**WHAT YOU WILL DO**
Transcribe, word for word and without additions, each line below from the one containing "(Ta) 0.14 μB \\" through the one containing "RbPb2PuBr8 & P2/m", both ends included.

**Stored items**

= Beginning of Section =

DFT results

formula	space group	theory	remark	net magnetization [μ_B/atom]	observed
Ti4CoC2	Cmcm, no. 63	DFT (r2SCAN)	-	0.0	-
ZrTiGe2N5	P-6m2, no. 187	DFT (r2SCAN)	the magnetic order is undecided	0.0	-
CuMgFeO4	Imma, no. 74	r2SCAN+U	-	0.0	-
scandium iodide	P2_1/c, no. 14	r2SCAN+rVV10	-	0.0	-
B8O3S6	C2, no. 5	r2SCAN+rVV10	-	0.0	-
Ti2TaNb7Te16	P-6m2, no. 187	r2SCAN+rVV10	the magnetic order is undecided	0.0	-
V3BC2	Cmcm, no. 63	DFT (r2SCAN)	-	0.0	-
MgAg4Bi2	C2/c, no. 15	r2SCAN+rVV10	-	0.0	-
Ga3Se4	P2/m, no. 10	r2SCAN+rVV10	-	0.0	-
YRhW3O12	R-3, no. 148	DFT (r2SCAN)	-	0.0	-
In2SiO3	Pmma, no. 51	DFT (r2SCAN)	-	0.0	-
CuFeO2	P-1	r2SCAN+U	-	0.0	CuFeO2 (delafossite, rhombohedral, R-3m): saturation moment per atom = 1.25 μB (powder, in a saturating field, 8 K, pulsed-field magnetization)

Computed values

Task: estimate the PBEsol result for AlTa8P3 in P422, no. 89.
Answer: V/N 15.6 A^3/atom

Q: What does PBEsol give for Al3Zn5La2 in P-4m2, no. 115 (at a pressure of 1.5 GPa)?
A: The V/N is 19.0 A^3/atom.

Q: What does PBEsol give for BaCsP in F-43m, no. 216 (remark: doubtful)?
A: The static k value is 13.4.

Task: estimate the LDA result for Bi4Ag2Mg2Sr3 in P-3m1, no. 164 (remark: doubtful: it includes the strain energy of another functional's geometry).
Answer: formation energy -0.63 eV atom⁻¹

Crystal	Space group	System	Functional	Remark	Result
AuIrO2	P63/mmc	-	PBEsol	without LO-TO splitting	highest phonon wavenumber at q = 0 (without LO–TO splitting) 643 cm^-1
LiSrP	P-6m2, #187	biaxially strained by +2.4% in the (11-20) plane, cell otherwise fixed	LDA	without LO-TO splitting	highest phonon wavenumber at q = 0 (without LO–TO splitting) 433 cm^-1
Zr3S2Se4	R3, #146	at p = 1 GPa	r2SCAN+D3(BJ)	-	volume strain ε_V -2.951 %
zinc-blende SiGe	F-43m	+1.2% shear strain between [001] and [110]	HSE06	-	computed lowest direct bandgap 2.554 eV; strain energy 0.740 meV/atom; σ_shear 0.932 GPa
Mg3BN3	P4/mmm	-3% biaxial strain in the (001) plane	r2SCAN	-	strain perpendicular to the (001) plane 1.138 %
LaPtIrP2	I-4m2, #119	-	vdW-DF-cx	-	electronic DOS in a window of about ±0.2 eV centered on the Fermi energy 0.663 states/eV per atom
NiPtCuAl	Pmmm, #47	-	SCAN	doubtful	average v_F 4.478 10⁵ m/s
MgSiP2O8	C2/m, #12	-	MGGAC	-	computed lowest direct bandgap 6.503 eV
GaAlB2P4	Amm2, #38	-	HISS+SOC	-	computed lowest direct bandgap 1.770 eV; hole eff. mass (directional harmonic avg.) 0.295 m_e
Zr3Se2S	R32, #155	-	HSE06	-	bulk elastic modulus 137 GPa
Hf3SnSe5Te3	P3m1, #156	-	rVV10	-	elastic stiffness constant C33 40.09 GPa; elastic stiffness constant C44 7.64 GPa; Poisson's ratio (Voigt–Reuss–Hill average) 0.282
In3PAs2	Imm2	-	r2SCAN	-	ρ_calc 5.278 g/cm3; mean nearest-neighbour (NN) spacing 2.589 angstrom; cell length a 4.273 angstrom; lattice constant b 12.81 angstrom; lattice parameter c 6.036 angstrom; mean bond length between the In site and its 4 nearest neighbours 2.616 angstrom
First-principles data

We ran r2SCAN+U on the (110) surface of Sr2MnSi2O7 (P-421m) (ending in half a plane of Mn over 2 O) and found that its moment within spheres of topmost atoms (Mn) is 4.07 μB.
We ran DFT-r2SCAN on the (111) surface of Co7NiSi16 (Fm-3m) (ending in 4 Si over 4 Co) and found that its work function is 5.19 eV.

= End of Section =
= Beginning of Section =

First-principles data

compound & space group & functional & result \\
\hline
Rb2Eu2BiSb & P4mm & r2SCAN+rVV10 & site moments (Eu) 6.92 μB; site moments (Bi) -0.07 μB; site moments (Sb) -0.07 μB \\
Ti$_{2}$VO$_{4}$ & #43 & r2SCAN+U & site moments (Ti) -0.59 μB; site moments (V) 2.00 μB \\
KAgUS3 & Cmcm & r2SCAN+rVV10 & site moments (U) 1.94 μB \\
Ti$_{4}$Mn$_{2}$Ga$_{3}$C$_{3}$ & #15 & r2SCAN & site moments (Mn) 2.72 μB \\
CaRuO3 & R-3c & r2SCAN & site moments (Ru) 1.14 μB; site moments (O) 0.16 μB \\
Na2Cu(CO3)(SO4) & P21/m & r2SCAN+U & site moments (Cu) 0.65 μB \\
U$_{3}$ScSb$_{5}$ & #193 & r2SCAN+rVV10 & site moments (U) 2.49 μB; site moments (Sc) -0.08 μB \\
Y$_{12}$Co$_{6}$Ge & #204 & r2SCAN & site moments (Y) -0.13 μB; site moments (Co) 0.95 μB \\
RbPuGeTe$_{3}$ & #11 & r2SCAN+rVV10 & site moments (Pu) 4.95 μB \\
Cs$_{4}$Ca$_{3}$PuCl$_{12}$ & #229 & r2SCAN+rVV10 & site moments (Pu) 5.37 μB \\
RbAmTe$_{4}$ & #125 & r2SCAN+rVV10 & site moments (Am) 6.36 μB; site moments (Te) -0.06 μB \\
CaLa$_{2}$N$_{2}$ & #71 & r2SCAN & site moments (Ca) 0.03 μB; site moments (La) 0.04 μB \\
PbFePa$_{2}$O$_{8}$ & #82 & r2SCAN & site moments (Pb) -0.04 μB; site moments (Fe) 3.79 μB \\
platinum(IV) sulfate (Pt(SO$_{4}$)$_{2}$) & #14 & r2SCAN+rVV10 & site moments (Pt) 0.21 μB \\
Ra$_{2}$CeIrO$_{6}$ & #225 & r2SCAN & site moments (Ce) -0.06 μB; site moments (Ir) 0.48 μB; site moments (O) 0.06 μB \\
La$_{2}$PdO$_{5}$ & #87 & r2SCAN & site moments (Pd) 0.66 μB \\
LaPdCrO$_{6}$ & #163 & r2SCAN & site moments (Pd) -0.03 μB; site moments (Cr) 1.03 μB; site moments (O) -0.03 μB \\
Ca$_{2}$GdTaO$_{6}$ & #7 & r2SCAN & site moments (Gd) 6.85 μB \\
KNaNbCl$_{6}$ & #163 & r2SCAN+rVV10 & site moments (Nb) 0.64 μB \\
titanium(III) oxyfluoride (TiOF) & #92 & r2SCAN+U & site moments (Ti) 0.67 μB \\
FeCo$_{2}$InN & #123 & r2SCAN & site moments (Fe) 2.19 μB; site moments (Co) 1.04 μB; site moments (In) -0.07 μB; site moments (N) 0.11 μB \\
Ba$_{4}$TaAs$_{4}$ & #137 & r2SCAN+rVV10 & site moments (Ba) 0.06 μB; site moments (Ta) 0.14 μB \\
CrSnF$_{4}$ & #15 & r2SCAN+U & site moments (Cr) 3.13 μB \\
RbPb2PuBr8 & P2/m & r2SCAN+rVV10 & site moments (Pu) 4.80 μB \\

= End of Section =

**SOLUTION TO THE EXERCISE**
Ba$_{4}$TaAs$_{4}$ & #137 & r2SCAN+rVV10 & site moments (Ba) 0.06 μB; site moments (Ta) 0.14 μB \\
CrSnF$_{4}$ & #15 & r2SCAN+U & site moments (Cr) 3.13 μB \\
RbPb2PuBr8 & P2/m & r2SCAN+rVV10 & site moments (Pu) 4.80 μB \\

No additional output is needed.